If students reached a point at which they felt their algorithm worked all of the time, the instructor was also able to project a specifically challenging problem to further promote refinement of students’ thinking processes. The challenge problem required a test of the invented algorithms to find the area of a concave polygon like the one shown in Figure 1. As students employed a chop-strategy algorithm the inkings helped them build a recursive (outside-to-inside) strategy, which served as a guide for students who were close to verbalizing the idea of recursion in the chop-strategy algorithm. As shown in Appendix C students were able to break the figure apart, put the relief polygons onto other geoboards and apply the chop-strategy. Coloring the various parts of the relief polygons—both while on separate geoboards and when highlighted on the original geoboard—further helped to refine students’ thinking about the chop-strategy and opened avenues for exploring Pick’s Theorem and the Interior Triangles algorithm.
Figure 1. Concave polygon used as challenge problem in finding area algorithms.
6. Coming to a collective/collaborative understanding. A class discussion would often start out having many branches and directions, but the process of selecting and weeding out other options and directions displayed on the digital tablets typically led to consensus as group members convinced one another to think in one way.

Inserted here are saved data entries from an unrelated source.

DFT results

Task: estimate the r2SCAN+rVV10 result for the reaction MoCl5 → MoCl4* + Cl* at a full inhibitor layer of methanesulfonic acid (bound by MeSO3H → CH3SO3* + ½ H2; 5.9 per nm²), less one molecule per cell, on bare Mo(110) (1.54 nm² cell) (remark: an unconfirmed saddle; the reference layer relaxed to a lower form).
Answer: Bader charge of the reacting Cl atom at the transition state -0.58 e

Q: What does r2SCAN on r2SCAN+rVV10 geometries give for reacted hexafluoroacetylacetone (enol) (turned into C6H5F6O2 (with CH3 from the slab, on Si)) on (101)-oriented α-cristobalite SiO2 with surface concentrations of 2.4 × 10¹⁴ OSi(CH3)3/cm² and 2.4 × 10¹⁴ OH/cm² (coverage 0.61 per nm²) (remark: one of several forms of this termination; other products may be lower)?
A: The shift of the vacuum level by the adsorbate (relative to the adsorbate-free surface) is 0.73 eV.

Q: What does r2SCAN give for an O atom (bonded to 3 In and 1 Zn; 2.86 Å from the defect) at interstitial H (charge -1; as a hydroxyl; nearest metals In at 2.6 Å, In at 2.7 Å, In at 2.8 Å, In at 2.9 Å and In at 2.9 Å) in amorphous In-Zn-O with In:Zn = 5:1 (remark: such values missed their lab check; a learned potential made the glass; it may ionize in a larger cell; metals trap two of the electrons, and in HSE06 such forms are almost never as stable as charge +1; includes a lasting rearrangement of the glass)?
A: The quadrupole coupling C_Q of ¹⁷O is 2.63 MHz and the field-gradient asymmetry η is 0.26.

Q: What does RPBE//rev-vdW-DF2 give for the reaction Ru(OH)* + H* → Ru* + H2O* on Al-terminated RuAl(100) (remark: a lower path, on which other bonds change too, may exist)?
A: The activation barrier from the separately adsorbed reactants is 1.43 eV.

Q: What does rev-vdW-DF2 give for CH3CH(CH3)NC* + O* → CH3CH(CH2)NC* + OH* on Ni(111) (remark: not checked against measurements)?
A: The reaction energy (each species adsorbed separately) is 0.60 eV.

Q: What does PBEsol on r2SCAN geometries give for slip by 1/2[1-10] on (110) in titanium(III) nitride (Fm-3m) (under 3% compressive strain along the plane's normal, counting the work against that constant stress) (remark: not checked against measurements)?
A: The unstable stacking fault energy (relaxed only along the normal) is 2253 mJ/m².

Task: estimate the r2SCAN-D4//ωB97X-D3(BJ) result for the gas-phase dissociative electron attachment e⁻ + HfCpF → HfCp⁻ + F (remark: not checked against measurements).
Answer: thermochemical threshold energy at 0 K 6.49 eV

Q: What does r2SCAN + a Boltzmann size-effect model give for LiRhAl2 (Fm-3m) (averaged over orientations, single crystal with fully diffuse surfaces) (remark: not checked against measurements; its bulk resistivity comes from a calculation that missed its lab check)?
A: The thin-film resistivity at 295 K (5 nm thick) is 16.5 μΩ cm, the thin-film resistivity at 295 K (10 nm thick) is 12.6 μΩ cm, the thin-film resistivity at 295 K (20 nm thick) is 10.5 μΩ cm and the thin-film resistivity at 295 K (50 nm thick) is 9.29 μΩ cm.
First-principles data

| Crystal | Symmetry | Theory | Optical refractive index |
|---|---|---|---|
| K2TiS3 | No. 63 | r2SCAN, of the electrons alone | 2.170 |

7. Capturing in-class spontaneous and dynamic expositions. Students and the instructor frequently created white space in documents to provide room for spontaneous on-task inking. Sometimes additional mathematics instruction was needed for students to arrive at a justified response or to further explore random examples until systematic examples were achieved enabling students to have a better feel for the problem.
8. Creating collective lists of shared ideas. Students were often given some time individually and in small groups to create a list collectively or respond to divergent high-level questions. They inked their ideas below the prompt on their tablet PCs. After adequate time, the groups would select one person to act as a representative and share the group’s combined list with the class on the view projector’s screen. Items surfaced during the whole-group discussion were then added as new ideas in a different-colored ink than their original by students not previously listing these items.
Appendix D shares an example in which students were asked to identify possible geometric objects that might cast the shadow they witnessed when the instructor hid the actual object behind a cardboard screen and subjected the object to the projector’s lamp. The sample shows a student’s original list of possibilities in blue, and a master list in red ink representing the shared ideas of other students in the class. The potential for such a list goes beyond permitting a sense of ownership over the list, as an individual student can see his or her contributions added to those of others in the class and open for comparison. The instructor is able to take the information gathered and determine next steps for further exploration.
9. Marking-up and returning an electronic assignment. Students submitted drafts of lesson plans, journals, and homework assignments to instructors to obtain feedback by way of digital inking directly on the document. These inkings were saved on the document, and then the document was e-mailed back to the student. The benefit of this type of mark-up was that the comments could not just be accepted as with the Track Changes tool option in Microsoft Word. Students had to go back to the original document, make decisions about which changes they were going to make, and then make the changes.
The aforementioned environment and types of effective high-quality inking employed during the study were constantly entering cycles of revision. They were implemented, revised, and implemented again with the goal of improving the instructor-learner dialogue. The participants in the study were surveyed about their perceptions of the use of digital ink technology for teaching and learning.
Data Analysis and Findings
Initially, preservice teachers (N = 36) from two cohorts were to make a “yes” or “no” judgment about each of the 12 items on the survey. Next, they responded to a 7-point Likert-type item rating the degree of their response (see Figure 2 for an example question).
Did you find the use of projected notes with student inking capabilities helpful? Y / N
Rate the degree of helpfulness. 1 2 3 4 5 6 7
not helpful very helpful
Figure 2. Example question from the Perceptions of Digital Ink Technology survey.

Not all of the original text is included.